* Required action: In the SEO feature documentation, where do search engines expect to find the robots.txt resource?

Diligence is still under development and incomplete, and some this documentation is wrong. For a more comprehensive but experimental version download the Savory Framework, which was the preview release of Diligence.

SEO Feature

This feature helps you comply with a few de facto search engine standards to improve your interaction with them, specifically robots.txt and sitemap.xml.

At first glance, there's nothing very sophisticated about these standards, and you might be tempted to create the required text files manually and then serve them statically. However, large applications with many URLs can easily have unwieldy site maps. This Diligence feature helps you create them and manage them fairly automatically. It supports very, very large site maps.

Usage

Make sure to check out the API documentation for Diligence.SEO.

The Goods

robots.txt

Search engines expect to find this resource right at the root of your domain. Its plain text content tells them where to find your sitemap URL, and can also control the crawling of your domain.

Your robots.txt will likely not be very dynamic. Because it matches URLs starting with stated URLs, it can easily cover large sections of your site, and require infrequent tweaking.

When would you need a lot of robots.txt tweaking? A common case for large sites is that public resources are deprecated or otherwise cancelled. In such cases you still want to keep them up for reference, and to allow hyperlinks elsewhere on the web to still be able to reach them—there's SEO value in that. But, you do not want these resources to appear in search engines and confuse users (you want them to find the new, better resources). A robots.txt exclusion would do the trick.

sitemap.xml

If your robots.txt doesn't state otherwise, then this resource will also be at the root of your domain. Its XML content can either list URLs directly, or, more commonly, act as the primary index of other XML files called URL sets.

Search engines do take site maps seriously. A carefully maintained site map would help them keep up to date with your dynamic site, in turn helping to get human searchers to the page they want (or the page you want them to want…). It's likely this would indirectly and directly improve your ranking, too.

Dynamic or Static?

* Extracted records:
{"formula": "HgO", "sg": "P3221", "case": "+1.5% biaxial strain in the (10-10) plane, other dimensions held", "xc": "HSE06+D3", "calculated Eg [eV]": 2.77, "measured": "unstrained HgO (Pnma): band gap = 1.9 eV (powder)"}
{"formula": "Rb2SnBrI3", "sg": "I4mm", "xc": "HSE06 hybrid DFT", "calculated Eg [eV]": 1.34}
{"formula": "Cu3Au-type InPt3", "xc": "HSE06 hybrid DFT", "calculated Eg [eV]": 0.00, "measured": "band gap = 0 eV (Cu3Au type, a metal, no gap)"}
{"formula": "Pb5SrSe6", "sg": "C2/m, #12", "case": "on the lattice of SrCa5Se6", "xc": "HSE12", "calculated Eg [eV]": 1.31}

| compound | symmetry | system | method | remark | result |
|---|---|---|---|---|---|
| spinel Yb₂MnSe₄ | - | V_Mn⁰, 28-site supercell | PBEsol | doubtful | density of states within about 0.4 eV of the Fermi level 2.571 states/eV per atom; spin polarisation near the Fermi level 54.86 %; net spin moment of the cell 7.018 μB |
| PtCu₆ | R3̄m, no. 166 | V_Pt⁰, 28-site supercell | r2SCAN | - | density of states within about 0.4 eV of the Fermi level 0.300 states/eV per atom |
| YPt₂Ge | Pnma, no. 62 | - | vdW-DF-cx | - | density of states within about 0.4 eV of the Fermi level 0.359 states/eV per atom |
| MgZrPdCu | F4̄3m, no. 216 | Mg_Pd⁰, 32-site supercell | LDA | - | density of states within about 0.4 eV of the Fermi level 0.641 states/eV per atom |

==

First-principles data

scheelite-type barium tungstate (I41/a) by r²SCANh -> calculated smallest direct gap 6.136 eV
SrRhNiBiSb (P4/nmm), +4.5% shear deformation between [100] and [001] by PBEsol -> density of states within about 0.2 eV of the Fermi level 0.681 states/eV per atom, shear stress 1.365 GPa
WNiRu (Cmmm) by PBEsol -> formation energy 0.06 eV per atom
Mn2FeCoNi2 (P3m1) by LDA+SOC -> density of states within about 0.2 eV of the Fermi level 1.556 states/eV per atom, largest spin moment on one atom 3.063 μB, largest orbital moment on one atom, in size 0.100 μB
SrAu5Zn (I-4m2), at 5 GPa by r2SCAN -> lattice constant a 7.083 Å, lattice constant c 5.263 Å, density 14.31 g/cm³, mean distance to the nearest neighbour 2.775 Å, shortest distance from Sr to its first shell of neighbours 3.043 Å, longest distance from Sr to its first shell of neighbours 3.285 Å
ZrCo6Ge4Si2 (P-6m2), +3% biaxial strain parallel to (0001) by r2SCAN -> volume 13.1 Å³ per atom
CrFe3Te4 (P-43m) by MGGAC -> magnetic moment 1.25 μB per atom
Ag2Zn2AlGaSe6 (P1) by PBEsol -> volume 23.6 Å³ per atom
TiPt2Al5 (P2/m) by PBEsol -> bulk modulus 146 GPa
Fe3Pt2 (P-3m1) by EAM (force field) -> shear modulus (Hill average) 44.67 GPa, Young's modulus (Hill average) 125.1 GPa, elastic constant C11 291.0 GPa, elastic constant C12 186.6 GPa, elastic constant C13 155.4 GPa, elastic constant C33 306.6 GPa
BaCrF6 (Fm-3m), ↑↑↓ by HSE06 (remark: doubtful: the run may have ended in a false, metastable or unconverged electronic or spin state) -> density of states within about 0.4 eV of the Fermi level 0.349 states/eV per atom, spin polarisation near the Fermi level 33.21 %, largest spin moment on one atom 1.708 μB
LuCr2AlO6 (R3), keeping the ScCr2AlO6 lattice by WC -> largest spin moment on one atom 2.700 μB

* Result of the task: Right at the root of your domain.